Small deciduous trees tend to disappear into the landscape, so I can’t wait to see them all leafy in a month or two! Happy days!
Dear Helen,
This looks like (and is!) textbook planting. I wish I were that meticulous. And the surrounding walls give the area already so much character. It will be beautiful when all is leafy and colourful (from the fruits). Needless to say “good success”, since after this kind of preparation only very nasty creatures would not respond in a grateful manner…
Hello Bernhard
I’ve had a few ungrateful garden guests in the past, but they tend to depart of their own accord!
I’m casual about many garden things (the undulating walls are far from textbook!) but yes you’re right, I am picky about soil preparation.

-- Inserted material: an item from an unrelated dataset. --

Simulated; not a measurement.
{"formula": "V3WSe8", "space_group": "Cm", "property": "lattice thermal conductivity", "of": {"temperature_K": 600}, "method": {"name": "the phonons' Boltzmann equation with three-phonon, four-phonon and isotope scattering but none by electrons or spins, and wave-like tunnelling between branches, on forces from r²SCAN+rVV10", "program": "The DFT code, phono3py 4.13 and FourPhonon 1.3, with our own scripts for the force constants", "known_error": "In our test of r²SCAN+rVV10 near 300 K on 14 crystals of layers or chains, and none of molecules, it was typically a factor of 1.4 from the measured value, and mostly too high. None of those was a metal or a magnet, or held hydrogen."}, "notes": ["The crystal is taken as perfectly ordered, and any mixing of its elements on one kind of site, as in a solid solution, would usually lower the conductivity, and greatly if their masses differ widely.", "The conductivity is a mean over directions, for the perfect lattice as it is at 0 K, whether or not that survives to this temperature.", "The force constants were fitted to the forces in 70 randomly displaced supercells, without the long-range forces of Born charges, which need a gap.", "Across weak bonds the value is the least sure: in three layered crystals, other random supercells moved it by 11 to 24%, and the ratio of the best direction to the worst by up to 37%.", "The forces are those of the antiferromagnetic state that was calculated, at 0 K. Heat that the spins carry is left out, and so is their scattering of phonons. That scattering would lower the lattice's part, above all where the spins are disordered.", "The strongest bonds set the cubic forces' share, which says little of a loosely held atom.", "The carriers' medians are weighted by the heat that each mode carries, and that of the free path needn't be the product of the other two. These medians follow whichever modes still carry the heat, so more scattering can raise them.", "The carriers' speed along a direction is only its part that way, and the figures that name no direction are of the mean.", "Branches are counted from the lowest at each wavevector.", "The phonons' mesh has 750 wavevectors, and a listed mode's share of the heat is that of all its equivalent wavevectors together. The modes nearest Γ also stand for the longer waves that the mesh misses, so their shares, and those of the lowest frequencies, depend on the mesh.", "Tunnelling between branches is in the conductivity, and is left out of the shares of the heat and of the medians.", "The grains' walls are taken to scatter every phonon. The values by axis within one grain include tunnelling.", "An element's sites are numbered in the order in which the structure lists them.", "The heat capacity and the diffusivity too are the vibrations' alone.", "The supercells' electrons are smeared by 0.2 eV, which weakens any anomaly that comes from the Fermi surface.", "Wavevectors q are in the reciprocal axes of the conventional cell.", "The values leave out spin–orbit coupling.", "The remaining notes are on the crystal's structure and ground state.", "r²SCAN+rVV10 can choose the wrong magnetic order, or give one to a crystal that really has none."], "caution": "The crystal's structure or ground state is in some doubt; see the notes after the results.", "structure": {"cell": {"a": 12.991, "b": 3.32, "c": 11.542, "beta": 98.62}, "sites": [["V", "2a", 0, 0, 0], ["V", "2a", 0.0006, 0, 0.5057], ["V", "2a", 0.5, 0, 0.2512], ["W", "2a", 0.5004, 0, 0.7443], ["Se", "2a", 0.1225, 0, 0.3556], ["Se", "2a", 0.1263, 0, 0.8549], ["Se", "2a", 0.3736, 0, 0.5577], ["Se", "2a", 0.3769, 0, 0.0639], ["Se", "2a", 0.6234, 0, 0.1054], ["Se", "2a", 0.6279, 0, 0.601], ["Se", "2a", 0.8743, 0, 0.8119], ["Se", "2a", 0.878, 0, 0.3147]], "relaxed_in": "r²SCAN+rVV10", "starting_structure": "a guess, made by putting other elements into another crystal's structure, and relaxing or resizing it with learned potentials"}, "values": {"conductivity_W_per_m_K": 8.1, "conductivity_by_axis_W_per_m_K": {"a": 1.1, "b": 15, "c": 8.4}, "principal_conductivities_W_per_m_K": [0.89, 8.4, 15], "isotopically_pure_conductivity_W_per_m_K": 8.2, "conductivity_in_100_nm_grains_W_per_m_K": 5.3, "conductivity_by_axis_within_one_100_nm_grain_W_per_m_K": {"a": 0.61, "b": 10, "c": 5.1}, "frequency_below_which_heat_is_carried_in_100_nm_grains_cm-1": {"50%": 66, "90%": 116}, "percent_of_heat_by_the_lowest_three_branches_in_100_nm_grains": 56, "lattice_thermal_diffusivity_mm2_per_s": 4.1, "isochoric_heat_capacity_MJ_per_m3_K": 1.98, "heat_carriers": {"median_free_path_nm": 40, "median_speed_km_per_s": 2.4, "median_lifetime_ps": 15, "percent_of_heat_capacity_that_carries_half_the_heat": 2.5}, "heat_carriers_along_the_best_direction": {"median_speed_km_per_s": 2.2, "median_lifetime_ps": 13, "percent_of_heat_capacity_that_carries_half_the_heat": 2.2}, "heat_carriers_along_the_worst_direction": {"median_speed_km_per_s": 1.3, "median_lifetime_ps": 37, "percent_of_heat_capacity_that_carries_half_the_heat": 0.14}, "frequency_below_which_heat_is_carried_cm-1": {"50%": 58, "90%": 106}, "percent_of_heat_by_frequency_cm-1": {"0 to 40": 29, "40 to 60": 23, "60 to 80": 19, "80 to 100": 17, "100 to 120": 6, "120 to 140": 3, "over 140": 4}, "percent_of_heat_by_branch": {"1": 16, "2": 21, "3": 27, "4": 10, "5": 10, "6": 6, "7 to 36": 11}, "modes_that_carry_the_most_heat": [{"branch": 3, "at": "q = (1/5, 1/15, 0)", "equivalent_wavevectors": 4, "frequency_cm-1": 33, "speed_km_per_s": 4.5, "lifetime_ps": 42, "percent_of_heat": 1.8}, {"branch": 3, "at": "q = (0, 0, 1/5)", "equivalent_wavevectors": 2, "frequency_cm-1": 28, "speed_km_per_s": 4.7, "lifetime_ps": 66, "percent_of_heat": 1.6}, {"branch": 3, "at": "q = (1/5, 0, −1/5)", "equivalent_wavevectors": 2, "frequency_cm-1": 28, "speed_km_per_s": 4.5, "lifetime_ps": 70, "percent_of_heat": 1.5}, {"branch": 3, "at": "q = (0, 1/15, 1/5)", "equivalent_wavevectors": 4, "frequency_cm-1": 42, "speed_km_per_s": 4.4, "lifetime_ps": 35, "percent_of_heat": 1.4}, {"branch": 3, "at": "q = (0, 1/15, 0)", "equivalent_wavevectors": 2, "frequency_cm-1": 32, "speed_km_per_s": 4.7, "lifetime_ps": 42, "percent_of_heat": 1.2}, {"branch": 3, "at": "q = (1/5, 1/15, −1/5)", "equivalent_wavevectors": 4, "frequency_cm-1": 43, "speed_km_per_s": 4.4, "lifetime_ps": 29, "percent_of_heat": 1.0}, {"branch": 3, "at": "q = (1/5, 1/15, 1/5)", "equivalent_wavevectors": 4, "frequency_cm-1": 42, "speed_km_per_s": 4.3, "lifetime_ps": 32, "percent_of_heat": 1.0}, {"branch": 2, "at": "q = (1/5, 1/15, 0)", "equivalent_wavevectors": 4, "frequency_cm-1": 21, "speed_km_per_s": 2.8, "lifetime_ps": 60, "percent_of_heat": 1.0}], "heat_capacity_weighted_anharmonic_linewidth_percent_of_frequency": 1.5, "cubic_forces_at_classical_thermal_displacements_percent_of_harmonic": 20, "four_phonon_percent_of_heat_carrying_phonons_scattering": 6, "tunnelling_percent_of_conductivity": 1}, "ground_state": {"method": "r²SCAN+rVV10", "program": "dft", "energy_above_hull_meV_per_atom": 21, "magnetic_order": "antiferromagnetic"}, "notes_on_the_results": {"notes": ["The direction of the lowest principal value lies along the normal to b and c.", "In r²SCAN+rVV10 the crystal has no gap, or one of under 0.1 eV. Heat that electrons carry, which is most of a good metal's, is left out, and so is their scattering of phonons. In our test, InAs, InSb and black phosphorus, whose calculated gaps are under 0.1 eV, came within 13% of their measured conductivities. Cu, TiC and θ-TaN came within 15% of the lattice's part in published calculations that have that scattering, but W was 4 times as high. Al was about 2 to 3.5 times as high as published even without it. TiN, HfN, TaC and NbC, which were checked for their high values, were 4 to 9 times as high as published lattice parts.", "The conductivity would be 8% higher without four-phonon scattering, and 9% lower in the relaxation-time approximation.", "Our own correction for the longest sound waves, which phono3py's mesh samples poorly, gives 7% of the conductivity.", "By the fitted force constants, the lowest optical mode at Γ is 58 cm⁻¹, moving the atoms mostly along a, with 62% of its kinetic energy on Se (15% on Se8 and 14% on Se1), 26% on W and 12% on V (12% on V3); and the lowest mode of the waves that double the cell, at the zone-boundary point q = (1, 0, 0), is 23 cm⁻¹, moving the atoms mostly along b, with 64% of its kinetic energy on Se, 20% on W and 16% on V. Under 40 cm⁻¹ the fit can be off by tens of cm⁻¹, and can hide a weak instability. A mode can be low because its atoms are heavy, so these shares needn't show which atom is held most loosely.", "A separate calculation of its harmonic spectrum, by frozen waves, found no imaginary mode at its own wavevectors.", "The remaining notes are on the crystal's structure and ground state.", "Calculated moments can open a gap as narrow as this crystal's in one that is really a metal, as r²SCAN's do in TaSe₂, though a real gap may also be wider."]}, "run_times": {"this_property": ["Drawing of randomly displaced supercells: 2 s on 4 vCPUs (AMD EPYC).", "r²SCAN+rVV10 single point, 74 runs (spin-polarised): from 69 s (96 atoms, 8 k-points) to 7.8 min (120 atoms, 18 k-points) on 16 vCPUs, summing to 3.7 h.", "phono3py and FourPhonon, phonon Boltzmann transport with three-phonon scattering and randomly sampled four-phonon processes, after a fit of force constants to given forces (12 atoms, 750 three-phonon q-points): 7.9 min on 16 vCPUs (AMD EPYC).", "Together these used 62 vCPU-hours."]}}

In my old garden with so little sun – less than the “6 hours per day minimum for vegies” so many garden books insist you need – I could still harvest crops of fruit and veg as long as the soil was perfect.
That initial preparation is time-consuming but it only needs to be done once at planting time – after that it’s just topping up and tweaking each year so it gets better and better – so it’s not too bad! And if I took shortcuts, it would niggle at the back of my mind, and the moment a plant didn’t do as well as expected, I’d be kicking myself!
Our ancient Oz soils are notoriously low in phosphorous and other nutrients, and the sclerophyll woodland and dry climate in my area doesn’t create the same kind of deep leaf litter and topsoil as you would have in your part of the world with deciduous trees, so soil improvement is incredibly important here. I can only dream of glorious perennial borders such as you have in your lovely garden, not least because they would shrivel up in the first forty degree heatwave of summer!
HI Helen
I will be very interested to see regular picture updates of this new area that you have done. It really does look very promising.
Alison
Your diligent pH testing shows so well how important it is to test each area of your garden and be mindful how much the pH can change through the soil layers – especially relevant when planting advanced plants grown in deep pots. So many things, both natural and manmade (the dreaded wash-out area for the builder’s concreting barrow!) can drastically alter pH with terrible consequences for plants that can’t adapt.